When Land of the Lustrous premiered in 2017, the anime community’s first reaction was skepticism. A fully CGI anime about humanoid gemstones fighting moon invaders sounded like it could go wrong in a dozen ways. By the time the season ended, Studio Orange had delivered one of the most visually innovative and thematically rich anime of the decade. The show didn’t just overcome the stigma against CGI animation in anime. It made a case that CGI was the ideal medium for this particular story.
The series takes place in a far-future world where the only remaining life forms are the Lustrous, humanoid beings made of gemstones, who are locked in an eternal war against the Lunarians, ethereal invaders from the moon who seek to capture them and turn them into decorations. The protagonist, Phosphophyllite (Phos), is the youngest and weakest of the gems, brittle and seemingly useless, who desperately wants to contribute to the fight.

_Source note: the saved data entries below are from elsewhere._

Estimated by a model fitted to DFT

Crystal & Method & Remark & Work of separation [J/m²] \\
\hline
Au(001)/Si-terminated caesium chloride-structured RuSi(111) stack & ML-estimated r²SCAN+rVV10 & this method has passed no lab check, and failed one on pairs that react & 2.8 \\
cubic Xe(111) covered by hexagonal ZnS(10-10) & ML-estimated r²SCAN+rVV10 & - & 0.2 \\
cubic Li2Te(111) covered by rhombohedral Ba3Nb2O8(0001) & ML-estimated r²SCAN+rVV10 & - & 0.7 \\
cubic Ag(111) covered by W(110) [Im-3m] & ML-estimated r²SCAN+rVV10 & - & 3.3 \\
rhombohedral NaRhO2(10-14) covered by monoclinic Lu2Si2O7(110) & ML-estimated r²SCAN+rVV10 & - & 1.2 \\
P6/mmm FeSn(0001) on P63/mmc La(0001) & ML-estimated r²SCAN+rVV10 & - & 2.5 \\
cubic NaCl(100) covered by orthorhombic BaB2Se6(001) & ML-estimated r²SCAN+rVV10 & - & 0.2 \\
Fd-3m SrPd2(111) on P63/mmc Sr(0001) & ML-estimated r²SCAN+rVV10 & - & 1.5 \\
tetragonal PtS(110) covered by orthorhombic Ir2Si(100) & ML-estimated r²SCAN+rVV10 & this method failed a lab check: work of separation & 2.8 \\
cubic ZnFe2O4(100) covered by hexagonal Ru(10-11) & ML-estimated r²SCAN+rVV10 & this method failed a lab check: work of separation & 2.2 \\
cubic LiH(100) covered by tetragonal Ba2ZrO4(001) & ML-estimated r²SCAN+rVV10 & - & 0.7 \\
orthorhombic NiSi(001) covered by hexagonal Ti2GaC(10-10) & ML-estimated r²SCAN+rVV10 & - & 2.6 \\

Machine-learning estimates, not calculations

When YSi₂(10-10) (P6/mmm) with a HoMg(110) (Pm-3m) overlayer is calculated with surrogate r2SCAN+rVV10, the interface separation energy is 2.29 J/m2. We ran surrogate r2SCAN+rVV10 on NaHoS₂(10-11) (R-3m) with an AgScO₂(01-12) (R-3m) overlayer and found that its interface separation energy is 0.98 J/m2. We ran surrogate r2SCAN+rVV10 on R-3c LaCuO3(11-20) on R-3m TlBiTe2(10-14) (remark: this method failed a lab check: work of separation) and found that its interface separation energy is 1.02 J/m2. We ran surrogate r2SCAN+rVV10 on MgIn₂S₄(100) (Fd-3m) with a RuAl(100) (Pm-3m) overlayer (remark: this method failed a lab check: work of separation) and found that its interface separation energy is 2.93 J/m2.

Rough figures, taken from calculations and perturbed at random.

Here the work of separation with slabs frozen at the interface geometry for IrRu in contact with HfSiO$_4$ (remark: a learned potential made the glass) is given by approximate DFT-r2SCAN as 1.30 J/m2.
The value we adopt for the approximate DFT-HSE06 metastable E(-/2-) - E$_{VBM}$ of the V$_{Si}$–P$_{Si}$ pair in zircon-type ZrSiO$_4$ (remark: P_Si–v_Si can rearrange into a lower defect) is about 2.20 eV.
The approximate DFT-r2SCAN prediction for the pairing energy (W$_{Hf}^{••}$ + O$_{i}^{×}$ ⇌ (W$_{Hf}$–O$_{i}$)$^{••}$, positive means attraction) of the O$_{i}$–W$_{Hf}$ pair in ZrHfO$_4$ (Pc, an ordered alloy) is -0.22 eV.
Result for the F$_{i}$–Sn$_{Hf}$ pair in monoclinic HfO$_2$ (remark: Sn_Hf–F_i(+1) can rearrange into a lower defect; Sn_Hf–F_i(+1) is lower with its parts further apart; Sn_Hf–F_i can rearrange into a lower defect), approximate PBE0 level, E(+/0) - E$_{VBM}$: about 1.55 eV.
Within approximate DFT-r2SCAN, the interface segregation energy with respect to a bulk-like site in GaAs for substitutional Cd on the Ga or In site at the In$_{0.25}$Ga$_{0.75}$As/GaAs(001) heterointerface (1.56×10¹⁴ per cm²) comes to about -0.2 eV.
Using approximate r²SCAN+rVV10 with HSE06 band edges, we find that the conduction band step from the substrate to the film for the cubic CdS(110)/K$_2$Pt(110) heterojunction is about -1.6 eV.

Surrogate-model predictions

estimated r2SCAN+rVV10 gives the fcc Th(100)/aragonite-type LaBO$_3$(101) interface (remark: this method failed a lab check: work of separation) a work of interfacial separation of 1.1 J/m².

estimated r2SCAN+rVV10 gives the interface between Pd(111) and BaF$_2$(111) (fluorite type) (remark: this method failed a lab check: a work of adhesion's change between two substrates) a work of separation (WoS) of 0.7 J/m².

estimated r2SCAN+rVV10 gives the fcc Cu(110)/tetragonal V$_5$Si$_3$(110) interface a work of interfacial separation of 3.6 J/m².

estimated r2SCAN+rVV10 predicts that the TiO$_2$(101) (P4$_2$/mnm)/tetragonal AgAlSe$_2$(101) interface has a work of interfacial separation of 0.8 J/m².

estimated r2SCAN+rVV10 gives Pm-3m Sr3SnO(110) on Pnma Sr3GeO(010) (remark: this method failed a lab check: work of separation) a work of interfacial separation of 1.1 J/m².

estimated r2SCAN+rVV10 gives I41md TaAs(103) on Fm-3m LaSb(100) a work of interfacial separation of 1 J/m².

estimated r2SCAN+rVV10 gives the hexagonal NbN(10$\bar{1}$0)/tetragonal HgCdTe$_2$(112) [zincblende (110)] interface (remark: this method failed a lab check: work of separation) a work of interfacial separation of 0.3 J/m².

estimated r2SCAN+rVV10 gives the tetragonal CuBSe$_2$(110)/rhombohedral RbLaO$_2$(0001) interface a work of interfacial separation of 0.3 J/m².

estimated r2SCAN+rVV10 predicts that the cubic V$_3$Sb(111)/trigonal IrGe$_4$(0001) interface has a work of interfacial separation of 3.8 J/m².

estimated r2SCAN+rVV10 predicts that the fluorite-type NiSi$_2$(111)/C40 NbGe$_2$(10$\bar{1}$0) interface has a work of interfacial separation of 2.4 J/m².

estimated r2SCAN+rVV10 predicts that the interface between Mg(0001) and NbB(010) (CrB type) (remark: this method has passed no lab check, and failed one on pairs that react) has a work of separation (WoS) of 2.6 J/m².

estimated r2SCAN+rVV10 predicts that P4/nmm PaAs2(001) on I4/mmm WSi2(001) has a work of interfacial separation of 1.7 J/m².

Rough figures, taken from calculations and perturbed at random

When P migration by the interstitial mechanism in La2O3 [P-3m1] (hexagonal, charge +5) is calculated with approximate DFT-HSE06 (remark: The lowest form's or the saddle's largest moves, in the smaller cell and then in HSE06, add up to over 0.8 Å, so HSE06's value is less sure), the migration barrier (within the (0 0 1) plane) is 2.43 eV.
When interstitial Ta (Ta(i)) diffusion in ordered ferroelectric HfZrO4 (doubly positive, unpaired electrons: 1) is calculated with approximate DFT-r2SCAN, the migration barrier (along [0 0 1]) is 2.65 eV.
When the Nb-S pair (Nb(Hf)–S(O)) in monoclinic HfO2 [P21/c] is calculated with approximate DFT-HSE06 (remark: a level of Nb_Hf–S_O may be missing), the binding energy (positive if they attract) (Nb_Hf(+1) + S_O(+2) → Nb_Hf–S_O(+3)) is -0.48 eV.
We ran approximate DFT-HSE06 on the B-Li pair (B(Al)–Li(Al)) in aluminum nitride AlN and found that its binding energy (positive if they attract) (B_Al(0) + Li_Al(-2) → B_Al–Li_Al(-2)) is 0.12 eV.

Machine-learning estimates, not calculations

Task: estimate the ML-HSE06 result for Re on Hf's site next to interstitial Li in HfO2 (space group Pca21).
Answer: pairing energy for Re_Hf′′′′ + Li_i^{•} ⇌ (Re_Hf-Li_i)′′′ (positive = bound) 1.56 eV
This document contains no calculations or measurements, only machine-learned estimates of what each named method would give. Some random noise has been added.

Here the defect-pair binding energy for substitutional Se on the O site and an empty O lattice site side by side in rutile TiO2 (remark: all defects neutral) is given by estimated HSE06 as 0.82 eV.
This section concerns the NiGe/SiGe(110) interface with Al at a site normally held by Si (remark: an idealized interface), whose segregation energy (energy change on moving the dopant from inside the semiconductor to its most stable interface site) in estimated r2SCAN is about -1.0 eV.
Estimated defect-pair binding energy for the nearest-neighbour pair of P at a site normally held by O and the Ta interstitial in Sc2O3 (Ia-3) (remark: all defects neutral) (estimated HSE06): 4.1 eV.
The value we adopt for the estimated r2SCAN impurity-modified work of separation of RuO2(101) (rutile structure) covered first with 8.2 atoms of Cl per square nanometre and then with Au(111) (remark: not checked against measurements) is 0.5 J/m2.
Our estimated HSE06 estimate of the trapping energy (energy released when the neutral cluster binds one more neutral interstitial) for the defect in germanium made by adding one Cu atom in an interstitial position to the dopant-decorated vacancy Sb2V is 3.27 eV.
We consider the Ga(010)/ThO2(110) (fluorite structure) boundary decorated with B at an areal density of 10.9 nm^-2 (remark: not checked against measurements), for which the estimated r2SCAN separation energy per unit area (after relaxation, impurity kept on the side that minimizes the energy) is 1.1 J/m².
In the estimated r2SCAN description of the Ag_i defect placed at the GdSi2 (ThSi2 type)-on-Si(110) interface (remark: an idealized interface), the minimum segregation energy (interface minus semiconductor interior, at the most favourable site) is -2.7 eV.
The estimated HSE06 pair binding strength (energy by which the neutral pair lies below its separate neutral constituents) for Bi on the N sublattice and a single B atom replacing Ga in adjacent positions in the GaN lattice is 1.45 eV.
Estimates for ideal, clean interfaces

We ran surrogate r2SCAN+rVV10 on ZrRh3(100) [Pm-3m] covered by ErAs(100) [Fm-3m] and found that its work of separation is 3.69 J/m².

The Brilliance of Gemstone Animation
Studio Orange made the inspired choice to use CGI specifically because it allowed them to capture the translucent, reflective, light-refracting qualities of gemstones in ways that traditional 2D animation simply couldn’t. The result is genuinely breathtaking. Hair flows like liquid crystal, bodies shatter and reform with visceral weight, and light plays across the characters’ surfaces in ways that make them feel simultaneously alien and beautiful. The action sequences, particularly the battles against the Lunarians, use the three-dimensional space of CGI to create dynamic choreography that would be prohibitively expensive in hand-drawn animation.
The world-building unfolds with elegant restraint. Rather than dumping exposition, the show reveals its mythology gradually, letting viewers piece together the nature of the Lustrous, the Lunarians, and the mysterious Admirabilis (sea creatures who are the third surviving species) through observation and context. The central mystery of what the Lunarians actually want drives the narrative forward while the show explores deeper questions about identity and change.
Phos’s character arc is the show’s crowning achievement. Starting as a whiny, immature character who’s easy to dismiss, Phos undergoes a transformation across the 12 episodes that is both literal and metaphorical. As Phos loses parts of their body and gains replacements from other materials, their personality shifts in ways that are deeply unsettling and fascinating. The show uses the gem concept to explore what happens to identity when you’re physically and psychologically altered beyond recognition.
The voice cast, led by Tomoyo Kurosawa as Phos, brings remarkable emotional range to characters who could easily feel inhuman. The gems have distinct personalities that map to their mineral properties in clever ways, and the show finds warmth and humor in their community dynamics even as darker themes build beneath the surface.
A Story That Stops Before It’s Finished
The most significant criticism of Land of the Lustrous is that the anime covers only the early portion of Haruko Ichikawa’s ongoing manga. The 12-episode season ends at a point that feels like the story is just getting started, and as of now, no second season has been produced. For viewers who want resolution, this is a real problem. The anime works beautifully as a self-contained experience in terms of tone and thematic development, but the narrative is clearly incomplete.
The early episodes require patience. The show takes its time establishing its world and characters, and Phos’s immaturity in the opening episodes can be grating before their character development kicks in. The pacing is deliberate rather than slow, but viewers expecting immediate action may find the first few episodes testing.
While the CGI is remarkably good, it isn’t perfect. Some character movements, particularly walking and casual conversation scenes, occasionally have the slight stiffness that CGI anime hasn’t fully solved. These moments are minor compared to the visual highs, but they’re present.
What You Lose When You Change
Land of the Lustrous asks a question that resonates far beyond its fantasy setting: if every part of you is gradually replaced, are you still you? Phos begins the series as one thing and ends it as something fundamentally different, and the show doesn’t treat this transformation as straightforwardly positive or negative. Change is necessary. Change is painful. Change might cost you everything you were. The gem metaphor makes this philosophical territory feel tangible and specific rather than abstract.
Should You Watch Land of the Lustrous?
If you appreciate anime that pushes visual and thematic boundaries, Land of the Lustrous is essential. Fans of shows like Shinsekai Yori, Made in Abyss, or Girls’ Last Tour will find a kindred spirit in its blend of beautiful worlds and unsettling undertones. The 12-episode length makes it an easy commitment, though be warned that you’ll likely want more when it ends. Skip it if incomplete stories frustrate you, or if CGI animation is a hard dealbreaker regardless of quality. This show might change your mind on that last point, but it can’t guarantee a sequel.
The Verdict on Land of the Lustrous
Land of the Lustrous is a triumph of vision and execution. Studio Orange took a medium that anime fans distrusted and used it to create something that couldn’t exist any other way. The story of Phos’s transformation is compelling, the world is fascinating, and the visual presentation is genuinely gorgeous. The lack of a continuation is a real loss, but what exists is 12 episodes of anime that expanded what the art form could look like and what it could say. That’s worth celebrating on its own terms.